November and December's Home Sales Affected by TRID
- posted 2.9.2016
- Courtney Lynch
- Real Estate Business
About four months ago, the TILA-RESPA Integrated Disclosure rule changed the mortgage process for lenders and borrowers alike. The rule consolidated four forms into two: the loan estimate and the closing disclosure. It also implemented a timeline for each of these forms.
The changes were significant and many lenders had concerns regarding the best ways to prepare for compliance and training staff. The timeline also had some industry experts worried about how it would affect borrowers.
November Sales Slide
All eyes were on the real estate market, with questions about how TRID would affect home sales, when the rule went into effect on Oct. 3. The following month showed a dip in sales, according to the National Association of Realtors. November had the slowest home sales rate in 19 months and total existing home sales fell 10.5 percent.1
Sales weren't only lowered in comparison to the month previous, but also to the November prior. On a year-over-year basis, November was down 3.8 percent. After a great year for the housing market, this was the first instance of a year-over-year decrease since September 2014.
Lawrence Yun, chief economist for the NAR, explained many things could have had an impact on the depressed November sales, including low inventory levels and rising home prices. However, it's also likely the implementation of TRID had an effect on the market.
"It's possible the longer timeframes pushed a latter portion of would-be November transactions into December," Yun said. "As long as closing timeframes don't rise even further, it's likely more sales will register to this month's total, and November's large dip will be more of an outlier."

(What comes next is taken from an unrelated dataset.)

DFT results

When a Zn$_{\mathrm{Pd}}$ center (site 2 of 2) in Ti$_3$Pd$_4$Ag in Pmma, no. 51 (substitution level 1/16) is calculated with r²SCAN, the lattice parameter along the a axis is 9.131 Å, the unit-cell parameter b is 5.670 Å, the lattice parameter c is 4.779 Å, the mean dopant–neighbour distance over the 12 closest atoms is 2.795 Å and the ΔV/V (per-atom volumes) is -0.057 %. When a Hf$_{\mathrm{La}}$ center in La$_2$Sn$_2$O$_7$ in Fd-3m, no. 227 (substitution level 1/8) is calculated with r²SCAN, the lattice parameter along the a axis is 10.71 Å, the mean dopant–neighbour distance over the 8 closest atoms is 2.459 Å and the ΔV/V (per-atom volumes) is -0.514 %. When a Ni$_{\mathrm{Cu}}$ center (site 2 of 3) in Pd$_4$AuCu$_3$ in P4/mmm, no. 123 (substitution level 1/12) is calculated with PBEsol, the lattice parameter along the a axis is 3.846 Å, the lattice parameter c is 7.412 Å, the mean dopant–neighbour distance over the 12 closest atoms is 2.632 Å and the ΔV/V (per-atom volumes) is -0.187 %. We ran r²SCAN on an Y$_{\mathrm{Ag}}$ center in α-AgAlO$_2$ (14.3% Y-doped) and found that its lattice parameter along the a axis is 2.892 Å, its lattice parameter c is 18.80 Å, its mean dopant–neighbour distance over the 2 closest atoms is 2.170 Å and its ΔV/V (per-atom volumes) is 3.139 %. We ran r²SCAN on Ba4Rh2Ag in I-42d and found that its lattice parameter along the a axis is 9.844 Å and its lattice parameter c is 9.500 Å. We ran r²SCAN on Ga substituting for Si in Sc5SiS4 in I4/m (1 in 4) and found that its lattice parameter along the a axis is 8.343 Å, its lattice parameter c is 5.264 Å, its mean dopant–neighbour distance over the 6 closest atoms is 2.636 Å and its ΔV/V (per-atom volumes) is 0.129 %. We ran r²SCAN on Cu substituting for Pd (11-fold site) in Pd2Ge in P31m (1 in 18) and found that its lattice parameter along the a axis is 6.707 Å, its lattice parameter c is 3.449 Å, its mean dopant–neighbour distance over the 11 closest atoms is 2.760 Å and its ΔV/V (per-atom volumes) is -0.434 %. We ran r²SCAN on a Ru$_{\mathrm{Co}}$ center (next to 4 Al, 4 Co and 4 Ta) in TaNbCo$_3$Al$_3$ in P4mm, no. 99 (substitution level 1/12) and found that its lattice parameter along the a axis is 3.884 Å, its lattice parameter c is 7.501 Å, its mean dopant–neighbour distance over the 12 closest atoms is 2.737 Å and its ΔV/V (per-atom volumes) is 0.477 %. We ran r²SCAN on LaLuO$_3$ in P3m1, no. 156 and found that its lattice parameter along the a axis is 3.766 Å, its lattice parameter c is 5.945 Å, its crystal density is 8.229 g cm⁻³, its average nearest-neighbor distance ⟨d$_{NN}$⟩ is 2.289 Å and its smallest interatomic separation is 2.164 Å. We ran r²SCAN on Pd$_6$CuAl$_2$ in Fmmm, no. 69 and found that its lattice parameter along the a axis is 4.073 Å, its unit-cell parameter b is 10.22 Å, its lattice parameter c is 12.20 Å, its crystal density is 9.886 g cm⁻³, its average nearest-neighbor distance ⟨d$_{NN}$⟩ is 2.543 Å and its smallest interatomic separation is 2.520 Å. We ran r²SCAN on a Cd$_{\mathrm{In}}$ center in ZnIn$_2$SnP$_4$ in I-42m, no. 121 (substitution level 1/8) and found that its lattice parameter along the a axis is 5.749 Å, its lattice parameter c is 11.66 Å, its mean dopant–neighbour distance over the 4 closest atoms is 2.550 Å and its ΔV/V (per-atom volumes) is -0.253 %. When a Zn$_{\mathrm{Cr}}$ center in L12 CrPt$_3$ (substitution level 1/8) is calculated with PBEsol, the lattice parameter along the a axis is 3.862 Å, the mean dopant–neighbour distance over the 12 closest atoms is 2.751 Å and the ΔV/V (per-atom volumes) is 0.028 %. We ran r²SCAN on a Mn$_{\mathrm{Mo}}$ center in TiMoAl$_4$ in I-4m2, no. 119 (substitution level 1/4) and found that its lattice parameter along the a axis is 3.913 Å, its lattice parameter c is 23.92 Å, its mean dopant–neighbour distance over the 12 closest atoms is 2.774 Å and its ΔV/V (per-atom volumes) is -0.136 %. When Rh$_4$Cu$_5$ in I4/mmm, no. 139 is calculated with r²SCAN, the lattice parameter along the a axis is 7.870 Å, the lattice parameter c is 3.684 Å, the crystal density is 10.62 g cm⁻³, the average nearest-neighbor distance ⟨d$_{NN}$⟩ is 2.588 Å and the mean bond length at the Cu site for 12-fold coordination is 2.613 Å. When Li$_2$SiTeO$_6$ in R3, no. 146 is calculated with r²SCAN, the lattice parameter along the a axis is 4.892 Å and the lattice parameter c is 14.24 Å. We ran r²SCAN on a Na$_{\mathrm{Sr}}$ center in SrGeP$_2$ in I-42d, no. 122 (substitution level 1/8) and found that its lattice parameter along the a axis is 6.951 Å, its lattice parameter c is 7.935 Å, its mean dopant–neighbour distance over the 4 closest atoms is 2.984 Å and its ΔV/V (per-atom volumes) is -1.425 %. We ran PBEsol on a Mn$_{\mathrm{Cu}}$ center (site 2 of 3) in Co$_6$NiCu$_3$ in P3m1, no. 156 (16.7% Mn-doped) and found that its lattice parameter along the a axis is 2.461 Å, its lattice parameter c is 20.17 Å, its mean dopant–neighbour distance over the 12 closest atoms is 2.421 Å and its ΔV/V (per-atom volumes) is -0.890 %. When a Ba$_{\mathrm{Sr}}$ center (9-fold site) in Sr$_4$Nb$_3$O$_{10}$ in I4/mmm, no. 139 (substitution level 1/8) is calculated with r²SCAN, the lattice parameter along the a axis is 4.044 Å, the lattice parameter c is 28.91 Å and the ΔV/V (per-atom volumes) is 1.094 %. When TmH3 (P63/mmc) is measured, a = 3.599, c = 6.489 Å (LaF3 type (tysonite)). When TmH3 (hexagonal, P-3c1) is measured, the density is 7.84 g/cm³. We ran PBEsol on TmH$_3$ in P6$_3$/mmc, no. 194 and found that its lattice parameter along the a axis is 3.561 Å, its lattice parameter c is 6.408 Å, its crystal density is 8.115 g cm⁻³, its average nearest-neighbor distance ⟨d$_{NN}$⟩ is 2.039 Å and its smallest interatomic separation is 2.022 Å. When F substituting for O (next to 1 Ir and 5 Li) in Li4IrO5 in I4/m (6.67% F) is calculated with r²SCAN, the lattice parameter along the a axis is 6.620 Å, the lattice parameter c is 3.915 Å, the mean dopant–neighbour distance over the 6 closest atoms is 2.114 Å and the ΔV/V (per-atom volumes) is 0.901 %. We ran r²SCAN on Ba2IrGa in R3m and found that its lattice parameter along the a axis is 4.419 Å, its lattice parameter c is 26.66 Å, its crystal density is 5.927 g cm⁻³, its average nearest-neighbor distance ⟨d$_{NN}$⟩ is 2.943 Å and its mean bond length at the Ga site for 3-fold coordination is 2.552 Å. We ran r²SCAN on an Al$_{\mathrm{Sn}}$ center (4-fold site) in Pt$_2$AgSn$_4$ in R-3m, no. 166 (substitution level 1/16) and found that its lattice parameter along the a axis is 4.382 Å, its lattice parameter c is 27.66 Å, its mean dopant–neighbour distance over the 4 closest atoms is 2.623 Å and its ΔV/V (per-atom volumes) is -1.524 %. In the lab, MnAl4 (phase not stated) shows a density of 3.624 g/cm³ (X-ray). When MnAl4 in I4/m is calculated with PBEsol, the lattice parameter along the a axis is 6.229 Å, the lattice parameter c is 3.645 Å, the crystal density is 3.825 g cm⁻³, the average nearest-neighbor distance ⟨d$_{NN}$⟩ is 2.633 Å and the smallest interatomic separation is 2.627 Å. We ran HSE06 on Ge substituting for Cd in Cd2SnO4 in Pbam (25% Ge) and found that its lattice parameter along the a axis is 5.815 Å, its unit-cell parameter b is 9.748 Å, its lattice parameter c is 3.217 Å, its mean dopant–neighbour distance over the 6 closest atoms is 2.470 Å and its ΔV/V (per-atom volumes) is 2.617 %. When Ti$_4$Cu$_3$Al in P4mm, no. 99 is calculated with r²SCAN, the lattice parameter along the a axis is 2.998 Å and the lattice parameter c is 13.09 Å. We ran r²SCAN on Ga$_4$SnSb$_2$Te in I-42m, no. 121 and found that its lattice parameter along the a axis is 6.170 Å and its lattice parameter c is 12.36 Å. We ran r²SCAN on a N$_{\mathrm{C}}$ center in La$_5$Pb$_3$C in P6$_3$/mcm, no. 193 (substitution level 1/4) and found that its lattice parameter along the a axis is 9.555 Å, its lattice parameter c is 7.045 Å, its mean dopant–neighbour distance over the 6 closest atoms is 2.668 Å and its ΔV/V (per-atom volumes) is -0.752 %. We ran HSE06 on a Ti$_{\mathrm{V}}$ center in NaVO$_2$F$_2$ in P2$_1$, no. 4 (substitution level 1/4) and found that its lattice parameter along the a axis is 6.478 Å, its unit-cell parameter b is 3.545 Å, its lattice parameter c is 7.293 Å, its mean dopant–neighbour distance over the 5 closest atoms is 1.889 Å and its ΔV/V (per-atom volumes) is 1.579 %. We ran r²SCAN on a Sb$_{\mathrm{Fe}}$ center in cubic perovskite SrFeO$_3$ (substitution level 1/7) and found that its lattice parameter along the a axis is 3.871 Å, its mean dopant–neighbour distance over the 6 closest atoms is 1.957 Å and its ΔV/V (per-atom volumes) is 3.498 %. When ordered In$_{0.5}$Ga$_{0.5}$BAs$_2$ in P1, no. 1 is calculated with r²SCAN, the lattice parameter along the a axis is 3.716 Å, the unit-cell parameter b is 6.451 Å and the lattice parameter c is 6.689 Å. We ran r²SCAN on a Pd$_{\mathrm{Pt}}$ center (4-fold site) in Sr$_2$MnPt$_3$Si$_4$ in C222, no. 21 (substitution level 1/9) and found that its lattice parameter along the a axis is 6.041 Å, its unit-cell parameter b is 6.053 Å, its lattice parameter c is 10.12 Å, its mean dopant–neighbour distance over the 4 closest atoms is 2.536 Å and its ΔV/V (per-atom volumes) is 0.274 %. When a thin (010)-oriented layer of Ni$_2$SnSb (thickness ≈ 10 Å, indices referred to the ordered cell) is calculated with PBEsol, the lattice parameter along the a axis is 5.016 Å, the unit-cell parameter b is 7.884 Å, the average nearest-neighbor distance ⟨d$_{NN}$⟩ is 2.523 Å and the height difference Δz between the highest and lowest atoms is 8.856 Å.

The rule didn't only affect the national housing market, but local ones as well. According to the California Association of Realtors, the rule's implementation delayed some closings and contributed to a statewide decrease in home sales, which fell below 400,000 for the first time since March, 2015.2
December Sales Bounce Back
However, other states noted higher sales in November, though it was still acknowledged that the rule could have delayed some transactions, according to Florida Realtors.
Yun's prediction of November's low home sales being uncharacteristic of 2015 proved to be true the following month. In fact, December saw the largest month-over-month increase ever recorded, at 14.7 percent, the NAR said.3 Sales in December were also 7.7 percent ahead of what they were one year previous.
California saw similar effects, with an increase of 9.6 percent compared to November and a year-over-year rise of 10.7 percent.4
"As we speculated, sales that were delayed in November because of The Consumer Financial Protection Bureau's new loan disclosure rules closed in December instead, which led to the greatest monthly sales increase in nearly five years," Ziggy Zicarelli, president of CAR, explained. "Sales increased across the board in all price segments in December, but improvement in the sub-$500,000 market was more pronounced as many homes affected by the new loan disclosures were priced under the conforming loan limit."
All in all, December's impressive rise is reflective of the strides the housing market took in 2015 as a whole. Last year saw the most existing home sales since 2006, with 5.26 million sales total.
Although many have watched to see how TRID would affect the housing market, other factors were at play in December as well. The Federal Reserve rose the interest rate for the first time since it was lowered to near zero in 2008. Though the boost was small, the Fed is expected to increase it periodically in the coming year.
The increase in interest rates did not have much of an effect on current mortgage rates, but could have inspired some homeowners to sell while rates are still at historic lows, Yun speculated. Andrew Barbar, the 2015 Florida Realtors' president, shared a similar sentiment.
"We don't expect that (December's) decision by the Federal Reserve to slightly raise the federal funds rate will have a significant adverse impact on the housing market, as rates remain historically low," Barbar said. "The increase was long anticipated, and it may even encourage homebuyers who had been waiting on the sidelines to enter the market now."